Thursday, March 28, 2024

#88 / In Our Hands




Joan Walsh, pictured above, is the National Affairs Correspondent for The Nation magazine. I was quite taken by her statement in the January 2024 issue. Billed as an "Editorial," and titled, "Welcome to 2024," Walsh's statement is worth reading. I have, therefore, made it possible for anyone reading this blog posting to be able to read a somewhat abbreviated version of what Walsh has to say about the politics we face this year. 

"It's In Our Hands"

That's the message that Walsh sends us. She is "anti-panic," she says, but she is not wholeheartedly "optimistic" about the year ahead. 

I, too, am "anti-panic," and I am "anti-doom," even more. But if we think we can "watch" politics, this year, with the serene confidence that we'll live to see a "happy ending," then I think we're trying to fool ourselves. That admitted, if we think that "watching" politics is pretty certain to convince us that democracy is "doomed," and that every bad thing is inevitable, we are even more off base. Like Walsh says: 

"It's In Our Hands"

oooOOOooo

Welcome to 2024

Joan Walsh, The Nation

I am on the record as anti-panic about the likely rematch between accomplished, born-again progressive President Joe Biden versus the twice-impeached former guy facing 91 felony counts (and the loss of his New York businesses), Donald Trump. I have long said Democrats hankering for a Biden alternative anytime after January 2023 were hankering for Democratic civil war. I think people have wisely shut up about that. (Generally, I believe panic serves us poorly.) So now we’re all sliding together into 2024, knowing it’s (almost certainly) Joe Biden and Kamala Harris vs. Trump alongside some Republican masochist, just the way I wanted it.

So why am I suddenly so anxious about this year? There were many points in 2023 when justice rang like a gleaming bell, and I thought we were easing out of this nightmare. But I don’t think so anymore. We will never ease out of it. We have to fight our way out of it.

Wrestling with why I, the eternal optimist, began feeling so anxious and even maybe pessimistic about 2024, one answer began looming large for me. We’re coming up on the third anniversary of the violent January 6 insurrection-riot. And it’s so clear to me that the forces unleashed that day are still with us.

Yes, Nancy Pelosi, Mike Pence, and an unknown number of Congress members (and staff) might have died, but they didn’t, and they’ve been (relatively) safe ever since (not counting Paul Pelosi). The system worked; Even with 143 House Republican dissenters, Congress certified the electoral vote. Joe Biden and Kamala Harris were sworn in, though under unprecedented security, two weeks later. Since then, the Justice Department has prosecuted at least 1,200 rioters, and so far more than 450 have been convicted.

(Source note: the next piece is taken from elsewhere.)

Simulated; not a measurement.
{"formula": "C17H15CdNO6", "space_group": "C2/c", "property": "band gap", "method": {"name": "HSE06, without phonons or spin–orbit coupling, but for the values that name the coupling", "program": "dft", "known_error": "In our tests on crystals other than halides to which it gave 4 to 6 eV, HSE06 missed 14 measured band gaps by 0.4 eV on average, nearly always too narrow, and 28 edges of absorption by as much, either way."}, "notes": ["Coordinates of k are in the reciprocal axes of the conventional cell."], "values": {"band_gap_eV": 4.27, "gap_type": "indirect", "valence_top_at": "zone-boundary point k = (0, 1, 0)", "conduction_bottom_at": "zone-boundary point k = (0, 0, 0.5)", "least_direct_gap_eV": 4.31, "least_direct_gap_at": "zone-boundary point k = (0, 1, 0)", "band_gap_with_spin_orbit_eV": 4.27}, "structure": {"cell": {"a": 10.053, "b": 20.693, "c": 7.569, "beta": 107.81}, "sites": [["N", "4e", 0, 0.2457, 0.25], ["H", "4e", 0, 0.8518, 0.25], ["H", "8f", 0.0226, 0.256, 0.5958], ["H", "8f", 0.0243, 0.453, 0.5953], ["H", "8f", 0.1355, 0.4135, 0.9135], ["H", "8f", 0.1364, 0.2963, 0.9134], ["H", "8f", 0.2048, 0.0295, 0.2151], ["H", "8f", 0.2142, 0.2413, 0.3188], ["H", "8f", 0.2253, 0.1223, 0.3326], ["Cd", "4e", 0, 0.3556, 0.25], ["C", "4e", 0, 0.0396, 0.25], ["C", "4e", 0, 0.1105, 0.25], ["C", "4e", 0, 0.9041, 0.25], ["C", "8f", 0.0213, 0.4118, 0.8545], ["C", "8f", 0.0222, 0.2976, 0.8542], ["C", "8f", 0.1146, 0.0051, 0.2326], ["C", "8f", 0.1157, 0.0621, 0.7342], ["C", "8f", 0.12, 0.2124, 0.2893], ["C", "8f", 0.1244, 0.1458, 0.2925], ["C", "8f", 0.2428, 0.0969, 0.7223], ["O", "8f", 0.0298, 0.3545, 0.5799], ["O", "8f", 0.1619, 0.4363, 0.3128], ["O", "8f", 0.2464, 0.3433, 0.2469]], "relaxed_in": "r²SCAN+rVV10", "starting_structure": "a measured one from the Crystallography Open Database"}, "ground_state": {"method": "r²SCAN+rVV10", "program": "dft", "energy_above_hull_meV_per_atom": 193, "band_gap_eV": 3.35, "magnetic_order": "none"}, "notes_on_the_results": {"notes": ["Spin–orbit coupling doesn't change the gap in r²SCAN on this structure, and so is taken not to change HSE06's."]}, "run_times": {"this_property": ["HSE06 single point with band energies (80 atoms, 9 k-points, bands at 6 k-points): 35 s on 32 vCPUs (AMD EPYC).", "r²SCAN single point, 2 runs (80 atoms): 12 s (20 k-points) and 19 s (60 k-points) on 16 vCPUs (AMD EPYC).", "r²SCAN single point with band energies, 3 runs (80 atoms, 20 k-points): from 23 s (bands at 34 k-points) to 34 s (bands at 46 k-points) on 16 vCPUs (AMD EPYC), summing to 82 s.", "r²SCAN+SOC single point with band energies (80 atoms, 20 k-points, with a search for the band edges over many further k-points): 44 s on 16 vCPUs (AMD EPYC).", "Together these used 61 vCPU-minutes.", "Of these, the runs added for a study of the band edges with spin–orbit coupling (methods run: r²SCAN, r²SCAN+SOC) used 42 vCPU-minutes.", "A calculation may also rest on runs that weren't added for it."]}}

And still, we don’t seem safer. Why? Because we’re not.

I don’t believe many polls this far out from the election, but what to make of the fact that this guy seems nearly tied with Biden, if not beating him? Who are these people supporting him, and how can we possibly go on living in the same country with them? I think this demographic political melancholy is the source of a lot of progressive election fatalism. We are the people who believe in the people! As we chanted in college:“El pueblo unido jamás será vencido!” I have never succumbed to this darkness before. I’m desperately resisting it now, but its pull is strong.

Meanwhile, Trump is promising to govern as a “dictator.” He’s pledged that he’ll foist the dregs of his first administration upon us again, including odious fascists Steven Miller and Michael Flynn. The Heritage Foundation is working hard on plans to take apart most of the government. Trump has explained he’ll weaponize the state against his enemies and even use the military to crush domestic dissent. What could go wrong? And how can we make it right?

I don’t think this race is in the hands of Biden and Harris, although I want them to think their brains off, work their asses off, and lead with their hearts, always. I think it’s in our hands.

We have 10 months. We can each take stock of what we, personally, can accomplish to save democracy. My work, mainly, will be talking to people, listening to them, and writing about them. I promise to do it with an openheartedness that’s required by these times. I’m not losing my values or my opinions (I will try to lose my biases—but I can’t promise). I just think this year requires new vision and, I hope, new thinking, and I’m trying for it.